Provided passage

--------------------

I have always been holiday obsessed. Whether it's getting dressed up for Halloween, stuffing my face with pie for Thanksgiving, decorating the tree for Christmas, making a mess with confetti for New Years, or treating myself to something special for my birthday, there are few things I love as much as the holiday season. But there are some things, and travel is one of those things. Which is why, when faced with the choice between staying on the road or returning home for the holidays, I have often chosen the road. Celebrating holidays on the road is far from easy; in fact, it's a sure-fire way to induce homesick and lonely brooding. But there is also something truly spectacular about the holidays abroad. The experiences I have had celebrating in India, Ghana, Ethiopia, Scotland, and the like are experiences that I will treasure for a lifetime. So if you are considering spending the holidays away from home this year, I'll be the last person to try and stop you. But I will recommend a few coping tools for the homesick traveler that might help you when those lonely traveler blues hit you.

--------------------

Assigned task 1
Answer these questions from the passage on holidays abroad.
(a) What does the writer make a mess with for New Years?
(b) Which has the writer often chosen for the holidays, staying on the road or returning home?
(c) Which four countries does the writer mention having celebrated in?
Assigned task 2
Does each statement agree with the passage on holidays abroad? Say yes or no and quote the deciding words.
(a) The writer only recently became obsessed with holidays.
(b) The writer finds celebrating holidays while traveling difficult.
(c) The writer wants to talk readers out of spending the holidays away from home.

--------------------

Calculated properties

crystal & space group & functional & volumetric cohesive energy from auxiliary-field quantum Monte Carlo [eV/Å³] \\
\hline
Be2GeSiP4 & I-4 & derived from r²SCAN and from AFQMC on cohesion (with the RPA's size correction) & 0.2434 \\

Compound	Symmetry	System	experiment	Theory	Remark	top zone-centre optical mode [cm-1]
Mg6GeO8	Fm-3m	-	-	PBEsol	without LO-TO splitting	602
ZnTe	P6422	+2.4% biaxial strain in the (11-20) plane, other dimensions held	unstrained ZnTe (zinc blende, F-43m): highest zone-centre phonon = 177 cm⁻¹ (single crystal, 300 K, off-resonance Raman)	HSE06	without LO-TO splitting	177
Be3ZnSeTe3	Pm	-1% biaxial strain in the (100) plane	-	r2SCAN	without LO-TO splitting	525
NaClF6	R-3	-	-	LDA	doubtful: it relaxed to a cell whose proportions differ from the given one's by over 8%; without LO-TO splitting	589
FrCsAg2Te2	P-3m1	-	-	PET-MAD-S 1.6 (machine-learned potential)	without LO-TO splitting	124
In7N3As3Sb	Imm2	uniaxially strained by -1.6% along [001]	-	r2SCAN	without LO-TO splitting	486
germanium selenide (GeSe)	P3m1	-	GeSe (gamma, hexagonal layered, P63mc): highest zone-centre phonon = 269 cm⁻¹ (Raman spectroscopy)	LDA	without LO-TO splitting	249
WNi2	Immm	-	-	SevenNet-0 (machine-learned potential)	without LO-TO splitting	218
GaAlAsN	P3m1	-	-	PBEsol	without LO-TO splitting	661
TlCu3O2	P2	-	-	PBEsol	without LO-TO splitting	719
NbTi2RuN4	P3m1	-	-	PBEsol	without LO-TO splitting	601
Sr2RuAlO6	Fm-3m	under biaxial strain of +1.5% in the (001) plane, other dimensions fixed	-	PBEsol	not the ground state; without LO-TO splitting	773
Ga6PAs2Sb3	P3m1	-	-	r2SCAN	without LO-TO splitting	352
platinum ditelluride (PtTe2)	P-3m1	uniaxially strained by +1% along [11-20]	-	LDA	without LO-TO splitting	171
CaMnRhP2	I-4m2	+0.5% uniaxial strain along [100]	-	PBEsol	without LO-TO splitting	396
ordered GaTe0.25S0.75	P3m1	-2.25% (0001) biaxial strain	-	vdW-DF2	without LO-TO splitting	313
Al2SiTe	I-42d	-	-	HSE06	without LO-TO splitting	475
MgYPt2	Fm-3m	-	-	r2SCAN	without LO-TO splitting	241
bismuth sulfide (Bi2S3)	P21/c	-	-	r2SCAN+D3(BJ)	without LO-TO splitting	308
In3AsS3	Cm	+4.5% uniaxial strain along [001], other dimensions held	-	PBEsol	without LO-TO splitting	332
Tl2SiSe3	P-1	-2.4% (001) biaxial strain	-	PBEsol	without LO-TO splitting	446
SrCoSi	P4/nmm	-	-	r2SCAN	without LO-TO splitting	398
zirconium ditelluride (ZrTe2)	R-3m	-	-	LDA	without LO-TO splitting	218
YCu6Sb	P4/mmm	-	-	MACE-MPA-0 (machine-learned potential)	without LO-TO splitting	191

Formula & Symmetry & System & Theory & Remark & Result \\
\hline
Pb3Ca9O2 & #164 & - & DFT (r2SCAN) & - & volume 25.3 Å³ per atom \\
cubic Laves phase Ni2Ca & - & - & PBEsol, at 300 K with vibrations & - & volume at 300 K with vibrations by PBEsol 14.91 Å³ per atom \\
AuSb & #194 & (10-10) slab & DFT (r2SCAN) & - & surface energy 0.40 J/m² \\
Zn2Sr3P4 & #12 & - & Boltzmann equation in r2SCAN+rVV10 & without scattering by electrons & ratio of the best direction's lattice thermal conductivity to the worst's at 300 K by the Boltzmann equation in r2SCAN 1.43; lattice thermal conductivity in its worst direction at 300 K by the Boltzmann equation in r2SCAN 3.12 W/(m K); mean lattice thermal conductivity at 300 K by the Boltzmann equation in r2SCAN 3.75 W/(m K) \\
Cu7Ni & #225 & - & linear response in r2SCAN & - & electron-phonon coupling λ in r2SCAN, with any correction for spin-orbit coupling 0.09 \\
Cu5Ni5Y2 & #47 & - & DFT (r2SCAN) & - & net magnetic moment 0.00 μB per atom \\
Y6In2O & Fm-3m & - & DFT-PBEsol & - & formation energy -0.96 eV per atom \\
Y2GaTe & Cmcm & - & DFT (r2SCAN) & - & theoretical band gap 0.00 eV \\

Calculated properties

DFT (r2SCAN) predicts that CdS (P6$_3$mc) (on the lattice of CdSe) has a lowest optical phonon at the zone centre (negative if imaginary) of 50.29 cm⁻¹.
DFT (LDA) gives PbGe$_2$ (P$\bar{3}$m1) a theoretical band gap of 0.00 eV.
revPBE+D3(BJ) gives Rb$_5$AuSe$_3$ (P$\bar{6}$2m) (on the lattice of Rb5AgSe3) a mean electron effective mass of 0.29 m_e.
DFT (PBEsol) predicts that YAlO$_3$ (R$\bar{3}$c) (remark: doubtful) has a static dielectric constant of 56.5. As measured, YAlO3 (orthorhombic, Pnma) has a static permittivity of 16 (at 1 MHz).
DFT (PBE) gives NbCo$_2$Cu (P3m1) a net magnetic moment of 0.75 μB/atom.
r²SCAN+D3(BJ) gives TiBr$_4$ (C2/c) (+2.4% biaxial strain in the (001) plane) a volume of 30.4 Å³/atom. In experiments on unstrained TiBr4 (Pa-3), the volume is 35.67 Å³/atom (diffraction).
DFT (PBE) gives AgAu$_3$Cu$_2$Sn$_2$ (Pm) (+3% biaxial strain in the (001) plane) a density of states within about 0.2 eV of the Fermi level of 0.327 states/eV per atom, an energy relative to the unstrained cell of 8.248 meV/atom and a mean in-plane stress, positive in tension of 2.170 GPa.
SevenNet-l3i5+D3(BJ) (machine-learned potential) gives ordered Sc$_{0.8}$Al$_{0.2}$N (R$\bar{3}$m) a lowest optical phonon at the zone centre (negative if imaginary) of 120.3 cm⁻¹.
DFT (PBE) gives chalcopyrite AgAlSe$_2$ (I$\bar{4}$2d) (-1.5% biaxial strain in the (110) plane) (remark: without LO-TO splitting) a highest zone-center phonon frequency of 351 cm-1.
DFT (r2SCAN) gives ordered RbTa$_{0.5}$Nb$_{0.5}$O$_3$ (Pmm2) (at 20 GPa) a longest distance from Nb to its first shell of neighbours of 1.964 Å and a change in volume of -10.44 %.
MACE-MPA-0 (machine-learned potential) gives NbZrO$_4$ (P4/nbm) (remark: without LO-TO splitting) a highest zone-center phonon frequency of 600 cm-1.
DFT (PBE) predicts that Ca$_3$FeCu$_2$Pb$_3$ (Imm2) has a formation energy of -0.19 eV/atom.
Simulation summary

Calculations on AlZnFe2 (I-4m2) with r2SCAN yield a magnetic moment per atom of 1.25 μB per atom. With optB88-vdW, we obtain for a neutral As interstitial in In7P2As2Sb3 (I-4m2) (28-atom cell, from the pure elements) (remark: doubtful: it includes the strain energy of another functional's geometry) a defect formation energy of 2.38 eV. Calculations on a (0001)-oriented surface of cesium hexachlorocerate(IV) (Cs2CeCl6) (P-3m1) (6.0 Å film) with PBEsol yield a theoretical energy band gap of 1.91 eV. Calculations on AlSr2O4 (I4/mmm) with r2SCAN yield an E_form of -2.90 eV per atom.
DFT results

the gas-phase reaction BH2I → BH2 + I
functional: ωB97M(2)//PBE0-D3(BJ)
remark: not checked against measurements
bond dissociation enthalpy at 298 K: 362.0 kJ/mol

gas-phase reaction Mg(OSiMe3)2 → Mg(OSiMe3) + OSiMe3
functional: r2SCAN-D4//PBE0-D3(BJ)
remark: not checked against measurements
bond dissociation enthalpy at 298 K: 451.8 kJ/mol

gas-phase reaction Pt(iPrCp)2 → Pt(iPrCp) + iPrCp
functional: ωB97M(2)//PBE0-D3(BJ)
remark: not checked against measurements
bond dissociation enthalpy at 298 K: 377.7 kJ/mol

the gas-phase reaction InH3(OMe2) → InH3 + Me2O
functional: PBE0-D3(BJ)
remark: this method missed its lab check
bond dissociation enthalpy at 298 K: 52.3 kJ/mol
reaction entropy at 298 K and 1 bar: 122 J/(mol K)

formula; symmetry; theory; remark; residual resistivity per at.% excess Lu in the dilute limit, with Lu_Al antisite defects [μΩ-cm]
Al-Lu compound Al2Lu; No. 227; r²SCAN + defect scattering theory; "not checked against measurements; this defect holds the excess only above a site fraction of about 2e-13 at 400 °C"; 37.5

DFT results

We ran rev-vdW-DF2 on the decomposition of surface-bound MoO$_{2}$Br$_{2}$ to surface-bound MoOBr$_{2}$ and O on Mo(110) with 7.1 coadsorbed CH$_{3}$ per nm² (A = 1.12 nm²) and found that its Mo-O distance in the transition state (breaking bond) is 3.25 Å, its magnitude of the transition state's imaginary frequency (rigid slab) is 69 cm-1, its net Bader charge on the adsorbate in the transition state is -2.15 e and its zero-point correction to the forward barrier is -0.02 eV.
When the reaction MoO(H2O)(NH)* → MoO(NH)* + H2O* on Mo/N-terminated β-Mo2N(001) is calculated with rev-vdW-DF2, the Mo-O distance in the transition state (breaking bond) is 3.16 Å, the magnitude of the transition state's imaginary frequency (rigid slab) is 63 cm-1, the net Bader charge on the adsorbate in the transition state is -0.91 e and the zero-point correction to the forward barrier is -0.04 eV.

Simulation summary

Within r²SCAN, the Sb-C pair (Sb_{Si}–C_{i}) in diamond cubic elemental silicon in Fd-3m, No. 227 (charge state -1, Cs symmetry) is found to have an average distance between the defect C and its 3 neighbouring Si atoms in a supercell of 64 lattice sites sampled at a single k-point of 1.779 Å and a net integrated spin magnetization of 0 μB.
First-principles data

GGA-PBEsol run on SrAlGaB2O7 in R3 (remark: doubtful: the cell and its end members may not have kept one structure) finished: mixing energy relative to SrGa2B2O7 and SrAl2B2O7 in the R32 structure = -1.750 meV per atom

Calculated properties

CrFe2ZnN [P4/mmm, #123]
functional: MACE-MPA-0 (machine-learned potential)
remark: without LO-TO splitting
top zone-centre optical mode: 462 cm⁻¹

chalcopyrite BeGeN2
functional: DFT-r2SCAN
remark: without LO-TO splitting
top zone-centre optical mode: 782 cm⁻¹

Nb5Mo3 [Pmm2, #25]
functional: DFT-PBEsol
remark: without LO-TO splitting
top zone-centre optical mode: 260 cm⁻¹

MgGeN2 [R3m, #160], -0.5% uniaxial strain along [0001]
functional: DFT-PBEsol
remark: without LO-TO splitting
top zone-centre optical mode: 825 cm⁻¹

PbO2 [I41/amd, #141], +1.5% biaxial strain in the (100) plane
functional: DFT (LDA)
remark: without LO-TO splitting
top zone-centre optical mode: 667 cm⁻¹
observed: unstrained PbO2 (P42/mnm): highest zone-centre phonon 653 cm⁻¹ (Raman)

MgPt2Al [I4/mmm], on the lattice of MgPt2In
functional: DFT-HSE06
remark: without LO-TO splitting
top zone-centre optical mode: 300 cm⁻¹

Ba2IrCu [R3m, #160], -1.5% biaxial strain in the (0001) plane
functional: PET-OMAD-S (machine-learned potential)
remark: without LO-TO splitting
top zone-centre optical mode: 213 cm⁻¹

InMoO4F [C2/m, #12], -3% uniaxial strain along [001]
functional: DFT-PBEsol
remark: without LO-TO splitting
top zone-centre optical mode: 978 cm⁻¹

Ca3AlN3 [P4/mmm, #123]
functional: DFT-PBEsol
remark: without LO-TO splitting
top zone-centre optical mode: 950 cm⁻¹

BaN2 [C2/c, #15]
functional: DFT-HSE06
remark: without LO-TO splitting
top zone-centre optical mode: 1686 cm⁻¹

Y3TiN4 [Cmmm, #65]
functional: DFT-PBEsol
remark: without LO-TO splitting
top zone-centre optical mode: 627 cm⁻¹

Ti2Mg [I4/mmm, #139]
functional: LDA+SOC
remark: without LO-TO splitting
top zone-centre optical mode: 289 cm⁻¹

Ta2WCo [Fm-3m, #225], on the lattice of Ta2WRu
functional: DFT-HSE06
remark: without LO-TO splitting
top zone-centre optical mode: 208 cm⁻¹

Zn7Sb [P-6m2]
functional: MACE-MPA-0 (machine-learned potential)
remark: without LO-TO splitting
top zone-centre optical mode: 164 cm⁻¹

NbCoSi [F-43m, #216], +1.5% uniaxial strain along [111]
functional: DFT-PBEsol
remark: without LO-TO splitting
top zone-centre optical mode: 339 cm⁻¹

Hf4Nb4InSn [Cmmm]
functional: PET-OMat-S (machine-learned potential)
remark: without LO-TO splitting
top zone-centre optical mode: 218 cm⁻¹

--------------------

Written response 1
(a) Confetti.
(b) Staying on the road.
(c) India, Ghana, Ethiopia, and Scotland.

Written response 2
(a) No: "I have always been holiday obsessed."
(b) Yes: "Celebrating holidays on the road is far from easy."
(c) No: "I'll be the last person to try and stop you."